* [Text excerpt]
=-=-=-=-=

Failed

I attempted to create a web scraping bot to gather job information. Initially, I utilized the Selenium library; however, I encountered a challenge since Selenium doesn't directly provide status codes like traditional web requests. To address this, I turned to the selenium-wire library. Unfortunately, I encountered issues with anti-bot measures, which prevented me from accessing the target website. Subsequently, I tried using both selenium-stealth and undetected chromebrowser solutions, but unfortunately, these attempts were also unsuccessful.

Github

GitHub - haeeema/bypass_selenium: A bypass using selenium

Code

from bs4 import BeautifulSoup

from seleniumwire import webdriver
# *selenium-wire for status_code
from selenium.webdriver.chrome.options import Options
# from selenium_stealth import stealth
# **selenium_stealth

base_url = "<https://kr.indeed.com/jobs?q=>"
search_term = "python"

options = Options()
'''
options.add_argument('window-size=1920x1080')
options.add_argument("disable-gpu")
options.add_argument("lang=ko_KR")
options.add_argument(
    'user-agent=Mozilla/5.0 (Macintosh; Intel Mac OS X 10_12_6) AppleWebKit/537.36 (KHTML, like Gecko) Chrome/61.0.3163.100 Safari/537.36')
options.add_argument('--headless')
options.add_argument("start-maximized")
options.add_experimental_option("excludeSwitches", ["enable-automation"])
options.add_experimental_option('useAutomationExtension', False)
'''
browser = webdriver.Chrome(options=options)

'''
stealth(browser,
        languages=["en-US", "en"],
        vendor="Google Inc.",
        platform="Win32",
        webgl_vendor="Intel Inc.",
        renderer="Intel Iris OpenGL Engine",
        fix_hairline=True,
        )
'''
# **selenium_stealth

browser.get(f"{base_url}{search_term}")

response = browser.last_request.response
# selenium-wire

if response.status_code != 200:
    print("Can't request page")
else:
    soup = BeautifulSoup(browser.page_source, "html.parser")
    jobs_list = soup.find("ul", class_="jobsearch-ResultsList")
    jobs = jobs_list.find_all("li", recursive=False)
    # Beautifulsoup find all of "li"
    # We only want to search for "li"s that are directly under ul tag.
    results = []
    for job in jobs:
        zone = job.find("div", class_="mosaic-zone")
        if zone == None:
            # h2 = job.find("h2", class_="jobTitle")
            # a = h2.find("a")
            anchor = job.select_one("h2 a")
            title = anchor["aria-label"]
            link = anchor["href"]
            company = job.find("span", class_="companyName")
            location = job.find("div", class_="companyLocation")
            job_data = {
                "link": f"<https://kr.indeed.com>{link}",
                "company": company.string,
                "location": location.string,
                "position": title,
            }
            results.append(job_data)

=-=-=-=-=

* [Directions] In the post about the job-scraping bot, why did the writer move from plain Selenium to the selenium-wire library? Answer in one to three sentences.

=-=-=-=-=

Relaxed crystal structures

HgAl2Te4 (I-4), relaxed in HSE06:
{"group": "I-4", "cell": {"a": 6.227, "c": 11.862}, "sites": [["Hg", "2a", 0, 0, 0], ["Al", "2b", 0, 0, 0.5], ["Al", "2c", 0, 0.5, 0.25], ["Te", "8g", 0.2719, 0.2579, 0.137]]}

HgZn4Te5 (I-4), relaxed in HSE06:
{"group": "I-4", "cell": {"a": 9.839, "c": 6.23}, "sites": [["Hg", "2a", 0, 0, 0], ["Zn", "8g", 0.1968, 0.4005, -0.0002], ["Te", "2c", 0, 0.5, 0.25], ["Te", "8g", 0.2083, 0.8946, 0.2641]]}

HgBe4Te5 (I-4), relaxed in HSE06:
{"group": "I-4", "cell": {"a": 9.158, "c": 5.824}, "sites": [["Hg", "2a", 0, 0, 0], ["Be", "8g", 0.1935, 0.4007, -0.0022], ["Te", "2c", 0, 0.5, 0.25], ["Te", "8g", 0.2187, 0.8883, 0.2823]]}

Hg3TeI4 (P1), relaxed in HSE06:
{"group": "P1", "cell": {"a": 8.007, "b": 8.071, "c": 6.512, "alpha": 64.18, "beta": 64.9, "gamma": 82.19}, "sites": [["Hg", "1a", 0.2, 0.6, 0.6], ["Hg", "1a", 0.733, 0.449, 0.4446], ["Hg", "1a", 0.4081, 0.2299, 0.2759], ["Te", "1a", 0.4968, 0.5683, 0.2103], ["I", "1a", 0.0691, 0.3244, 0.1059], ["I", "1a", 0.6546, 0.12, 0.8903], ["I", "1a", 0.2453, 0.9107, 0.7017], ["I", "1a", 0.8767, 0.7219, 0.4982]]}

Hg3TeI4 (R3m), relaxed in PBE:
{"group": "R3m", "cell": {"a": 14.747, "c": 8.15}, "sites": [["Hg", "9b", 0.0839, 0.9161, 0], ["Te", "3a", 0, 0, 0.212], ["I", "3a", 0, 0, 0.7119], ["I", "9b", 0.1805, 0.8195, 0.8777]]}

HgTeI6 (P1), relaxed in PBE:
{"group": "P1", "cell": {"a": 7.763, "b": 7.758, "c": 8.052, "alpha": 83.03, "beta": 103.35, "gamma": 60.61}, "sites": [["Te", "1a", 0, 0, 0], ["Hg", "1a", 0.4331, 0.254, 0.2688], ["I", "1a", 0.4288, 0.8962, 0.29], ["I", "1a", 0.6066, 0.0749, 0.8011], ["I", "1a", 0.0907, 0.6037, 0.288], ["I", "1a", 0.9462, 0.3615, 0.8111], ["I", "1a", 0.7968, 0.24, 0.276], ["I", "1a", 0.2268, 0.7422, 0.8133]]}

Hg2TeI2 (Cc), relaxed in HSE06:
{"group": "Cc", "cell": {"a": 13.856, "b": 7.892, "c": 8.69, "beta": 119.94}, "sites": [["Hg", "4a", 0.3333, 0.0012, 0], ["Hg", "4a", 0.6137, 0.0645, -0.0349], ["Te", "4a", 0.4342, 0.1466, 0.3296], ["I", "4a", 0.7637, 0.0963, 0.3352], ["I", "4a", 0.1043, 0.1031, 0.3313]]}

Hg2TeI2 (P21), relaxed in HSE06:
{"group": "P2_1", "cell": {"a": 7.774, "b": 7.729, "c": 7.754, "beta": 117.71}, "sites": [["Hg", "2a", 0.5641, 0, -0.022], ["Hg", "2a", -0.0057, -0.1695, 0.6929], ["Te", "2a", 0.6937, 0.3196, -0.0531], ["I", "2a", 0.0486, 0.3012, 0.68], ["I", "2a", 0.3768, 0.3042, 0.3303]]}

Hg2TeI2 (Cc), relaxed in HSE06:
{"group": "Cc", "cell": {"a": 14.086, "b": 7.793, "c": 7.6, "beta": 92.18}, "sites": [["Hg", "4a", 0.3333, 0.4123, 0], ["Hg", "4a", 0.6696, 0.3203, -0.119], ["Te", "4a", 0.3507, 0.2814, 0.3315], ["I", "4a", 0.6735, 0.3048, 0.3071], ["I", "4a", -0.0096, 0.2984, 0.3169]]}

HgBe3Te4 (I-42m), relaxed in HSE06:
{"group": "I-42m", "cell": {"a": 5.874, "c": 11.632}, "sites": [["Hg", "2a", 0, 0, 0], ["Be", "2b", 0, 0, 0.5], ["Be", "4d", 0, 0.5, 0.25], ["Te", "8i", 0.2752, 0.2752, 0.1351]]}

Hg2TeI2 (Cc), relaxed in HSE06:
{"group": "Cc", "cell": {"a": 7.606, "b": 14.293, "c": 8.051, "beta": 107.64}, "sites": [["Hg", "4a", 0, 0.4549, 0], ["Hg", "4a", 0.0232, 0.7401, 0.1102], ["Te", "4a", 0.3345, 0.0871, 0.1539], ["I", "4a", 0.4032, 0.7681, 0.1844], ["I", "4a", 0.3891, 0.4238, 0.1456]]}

=-=-=-=-=

* [The completed task] Selenium does not directly provide status codes the way traditional web requests do, so the writer turned to selenium-wire to get them. The code reflects this: a comment marks selenium-wire as being "for status_code," and the response's status code is checked against 200 before the page is parsed.